Ambati explained that generative AI models are “decent at content generation and very good at code generation,” but predictive models bring more scenario simulation to the table. He said the predictive models bring consistency to agentic responses because these do not just generate responses but learn from patterns in data.
The platform is built for finance, telecommunications, healthcare and government enterprises that need to manage multi-step tasks. H2O.ai’s agent works best for organizations that want to get insights into their business and not just a guide that runs through their workflows. This is because agents within the h2oGPTe platform can read multimodal data like charts and craft answers to questions like “Should my company sell more dolls this year?” that consider the enterprise’s historical financial data or market trend information they store.
Multimodal agents
Like other AI agents, h2oGPTe automates workflow tasks so human employees don’t have to do those activities themselves. Ambati said the multimodal capabilities of H2O.ai’s agents open up more information that it can learn from to offer the best, most consistent answers to users.

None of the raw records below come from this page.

Relaxed point defects in NSe (C2/c)

Each is one defect in a periodic cell, named by the atoms that it adds and removes. Nearby atoms may have rearranged, and its site needn't be the most stable one. Unless it was free, the lattice is the bulk crystal's, which may come from another functional.

One N vacancy (N23Se24, charge +1), loosely relaxed in r2SCAN+rVV10:
47
Lattice="0 9.726 0 6.46 4.863 -6.117 -8.045 0 -6.2143" pbc="T T T"
Se -1.229 11.716 -11.991
N -2.065 10.622 -10.876
N -0.04 12.594 -10.902
Se -2.982 11.435 -9.559
Se -0.883 13.307 -9.53
Se 1.962 6.874 -9.443
Se -1.844 7.674 -9.013
Se 1.048 10.831 -9.02
Se -3.891 5.769 -8.771
N -0.027 12.004 -8.003
N 2.048 13.846 -7.973
N -0.82 6.676 -7.941
N -2.724 8.737 -7.868
N -5.679 1.88 -7.841
N 3.906 11.768 -7.784
N -2.832 4.792 -7.699
N 1.8 9.939 -7.697
N -4.754 6.821 -7.604
Se 0.984 13.023 -6.819
Se -1.753 5.811 -6.667
Se -6.6 1.018 -6.566
Se -3.645 7.837 -6.633
Se 2.872 10.912 -6.619
Se 2.185 6.713 -5.756
Se -2.681 1.816 -5.687
Se -4.582 3.85 -5.696
Se 0.185 8.69 -5.68
Se 5.04 13.598 -5.364
N -1.582 2.842 -4.711
N -3.499 4.862 -4.667
N 3.215 7.738 -4.712
N 1.253 5.734 -4.582
N 1.231 9.69 -4.615
N -3.625 0.926 -4.461
N -0.726 7.722 -4.469
N -5.517 2.995 -4.419
N 4.075 12.628 -4.225
Se -2.482 3.882 -3.553
Se 2.272 8.706 -3.53
Se 0.326 6.728 -3.415
Se -3.425 7.885 -2.884
Se 1.305 2.79 -2.757
Se -0.68 0.905 -2.457
N 0.45 3.913 -1.661
N -1.57 2.004 -1.359
N 0.339 9.697 -1.297
Se -0.51 3.079 -0.402

One N vacancy (N23Se24, charge +3), loosely relaxed in r2SCAN+rVV10:
47
Lattice="0 9.726 0 6.46 4.863 -6.117 -8.045 0 -6.2143" pbc="T T T"
Se -1.167 11.715 -11.966
N -0.031 12.733 -11.012
N -2.018 4.938 -10.689
N -1.963 10.712 -10.724
Se -0.862 13.659 -9.722
Se 1.87 6.831 -9.596
Se -2.799 11.692 -9.478
Se -2.089 7.865 -9.016
Se 1.025 10.693 -8.827
Se -3.712 5.942 -8.733
N 4.022 11.671 -7.868
N -5.763 1.938 -7.8
N 2.037 13.663 -7.769
N 2.071 9.704 -7.742
N -2.674 4.977 -7.559
N -4.745 6.864 -7.62
N 0.083 11.649 -7.636
N -2.576 8.628 -7.54
Se 3.096 10.729 -6.652
Se -6.818 1.108 -6.64
Se -4 8.099 -6.617
Se 1.124 12.68 -6.593
Se -2.148 5.482 -5.975
Se -4.633 3.822 -5.884
Se 0.242 8.613 -5.764
Se -2.605 1.767 -5.705
Se 2.135 6.557 -5.713
Se 4.914 13.655 -5.494
N -3.439 4.845 -4.905
N 3.215 7.568 -4.692
N 1.321 9.627 -4.736
N -3.701 0.914 -4.596
N -1.601 2.765 -4.617
N -5.514 3.077 -4.547
N 1.147 5.689 -4.503
N -0.721 7.778 -4.498
N 4.107 12.685 -4.215
Se 2.302 8.66 -3.592
Se 0.268 6.781 -3.377
Se -2.432 3.513 -3.197
Se 1.448 2.905 -2.846
Se -3.478 7.807 -2.81
Se -0.538 10.733 -2.845
N -1.61 2.237 -1.854
N 0.491 4.04 -1.825
N 0.143 9.859 -1.489
Se -0.575 3.26 -0.652

One N vacancy (N23Se24, charge -1), loosely relaxed in r2SCAN+rVV10:
47
Lattice="0 9.726 0 6.46 4.863 -6.117 -8.045 0 -6.2143" pbc="T T T"
N -0.048 12.465 -10.955
N -1.967 4.751 -10.82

The company said the agents can also create PDF documents with charts and tables grounded in enterprise data to visualize information for the human user. H2O.ai ensured that the agents cite their sources for data traceability and offer customizable guardrails.
H2O.ai’s agentic platform builds in model testing, including automated question generation, where an AI model will create variations of a prompt and barrage the agent with questions to see if it consistently responds. It also has a dashboard where people can identify which type of database, model, or part of the workflow the agents tapped.
Consistency and accuracy in agents
With the hype around AI agents predicted to continue to the following year, there is a need to ensure agents provide value to enterprises, including performing consistently, reliably and accurately.
Reliability is critical because AI agents are meant to automate a large portion of an enterprise’s workflow without needing human intervention.
H2O.ai’s approach of blending generative and predictive models is one way, but other companies are also looking at ways to ensure AI agents don’t cause trouble for enterprises. The startup xpander.ai introduced its Agent Graph System for multi-step agents. Salesforce also released to a limited preview its Agentforce Testing Center to test agent response consistency.